* **Task statement**:
Give back the lines of the records exactly, starting at the first and ending at the one with "At the PBE level, PtNiSi2".

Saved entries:
According to r2SCAN+rVV10, Sn3GeO4 (space group Cm) has a calculated lowest direct band-gap energy E_dir of 2.002 eV.
At the PBE level, NaAuRe2O8 (space group I-4) (at 3 GPa) shows an effective mass of electrons of 0.76 m0.
At the SevenNet-l3i5 (machine-learned potential) level, HfZrO4 (space group I41/a) (+1% uniaxial strain along [001]) shows a cell volume per atom of 11.6 Å³/atom.
At the PBE level, PtNiSi2 (space group Pmc21) (+3% biaxial strain in the (100) plane, other dimensions held) shows a calculated band gap of 0.00 eV.
At the PBE level, La9Y2Fe4In9 (space group Cmmm) shows a unit cell dimension a of 15.14 Å, a b lattice parameter of 22.33 Å and a unit-cell edge length c of 3.814 Å.
According to LAK, Al4AsSb3 (space group Cm) (at 0.5 GPa) has a calculated lowest direct band-gap energy E_dir of 1.456 eV.
According to PET-OMat-S (machine-learned potential), HfO2 (space group P42/nmc) (+2% biaxial strain in the (001) plane, other dimensions held) has a total energy per atom referenced to zero strain of 16.00 meV atom⁻¹ and an average in-plane normal stress (+ tensile, − compressive) of 10.92 GPa.
According to PBEsol, LiSbTe2 (space group P-3m1) (-1% uniaxial strain along [0001]) has a cell volume per atom of 27.3 Å³/atom.
Experiment gives BiTaO4 (phase not stated) a density of 9.149 g/cm³ (from XRD lattice parameters). At the PBE level, BiTaO4 (space group Cmmm) shows a mass density of 8.651 g/cm^3, a mean NN distance of 2.056 Å, a unit cell dimension a of 7.253 Å, a b lattice parameter of 7.393 Å, a unit-cell edge length c of 3.250 Å and a ⟨d⟩ from the Bi site to its 6 NNs of 2.360 Å.
According to optB88-vdW, ScTaCl8 (space group P2) (+2% biaxial strain in the (001) plane) has a cell volume per atom of 26.8 Å³/atom.
According to PBEsol, YTaO4 (space group P-4m2) has a lowest q = 0 optical phonon frequency ν_opt (minus sign if imaginary) of -163.2 cm⁻¹, an ε∞ (isotropic average) of 5.922, a n∞ (orientational average) of 2.433 and a linear birefringence (e-ray index minus o-ray index) of -0.262.
At the SevenNet-l3i5 (machine-learned potential) level, Ti3Fe5 (space group Im-3m) shows a cell volume per atom of 12.6 Å³/atom.
At the GLLB-SC level, Hf3ZrS5Se3 (space group Pm) (+4.5% uniaxial strain along [100]) shows a reciprocal of the direction-averaged inverse hole effective mass of 0.359 m0.
At the LDA level, Ca2AlTaO6 (space group P4/mmm) shows a GH of 112.4 GPa, a VRH Young's modulus of 284.6 GPa, an elastic stiffness constant C11 of 441.4 GPa, an elastic stiffness constant C12 of 94.56 GPa and an elastic stiffness constant C13 of 100.9 GPa.
According to r²SCAN, W3NbS8 (space group P-6m2) has an average DOS within approximately ±0.4 eV of the Fermi level of 0.182 states/eV per atom.
As measured, unstrained PbS0.5Se0.5 (alloy, Fm-3m) has a band gap of 0.33 eV (300 K). At the HSE06 level, Pb2SSe (space group P4/nmm) (+2.25% shear strain between [100] and [001]) shows a calculated band gap of 0.76 eV.
At the PBE0@PBE level, Cd8S7Se (space group P3m1) shows a calculated band gap of 2.47 eV.
In the lab, unstrained TiO2 (anatase, I41/amd) shows an electron mass of 1 m_e (approximate). At the PBE level, TiO2 (space group Fd-3m) (-2.25% biaxial strain in the (110) plane) shows an effective mass of electrons of 0.91 m0.
According to r²SCAN, MgZn2HgSe4 (space group Pmm2) (+1% biaxial strain in the (001) plane) has a lowest q = 0 optical phonon frequency ν_opt (minus sign if imaginary) of 28.41 cm⁻¹.
At the PBEsol level, TiSn3O6 (space group P4/mmm) shows a formation enthalpy of -1.83 eV/atom.
According to PBEsol, SnPb4Se5 (space group I-4m2) (on the lattice of ZnPb4Se5) has an average DOS within approximately ±0.2 eV of the Fermi level of 0.213 states/eV per atom.
At the r²SCAN level, HgZnS2 (space group P63mc) (+1.5% uniaxial strain along [1-100]) shows a unit cell dimension a of 4.013 Å, a unit-cell edge length c of 26.41 Å, a mass density of 6.019 g/cm^3, a mean NN distance of 2.390 Å, a shortest bond length from S to its first coordination sphere of 2.314 Å and a maximum first-shell bond length around sulfur of 2.545 Å.
According to PBE, NiCuAl2 (space group P3m1) has an average DOS within approximately ±0.2 eV of the Fermi level of 0.450 states/eV per atom and an average vF of 5.362 10⁵ m/s.
At the LDA level, MnFePtNi (space group P4mm) (remark: doubtful: it relaxed to a cell whose proportions differ from the given one's by over 8%) shows a magnetic moment of 1.13 μ_B/atom.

* **Solution to this exercise**:
According to r2SCAN+rVV10, Sn3GeO4 (space group Cm) has a calculated lowest direct band-gap energy E_dir of 2.002 eV.
At the PBE level, NaAuRe2O8 (space group I-4) (at 3 GPa) shows an effective mass of electrons of 0.76 m0.
At the SevenNet-l3i5 (machine-learned potential) level, HfZrO4 (space group I41/a) (+1% uniaxial strain along [001]) shows a cell volume per atom of 11.6 Å³/atom.
At the PBE level, PtNiSi2 (space group Pmc21) (+3% biaxial strain in the (100) plane, other dimensions held) shows a calculated band gap of 0.00 eV.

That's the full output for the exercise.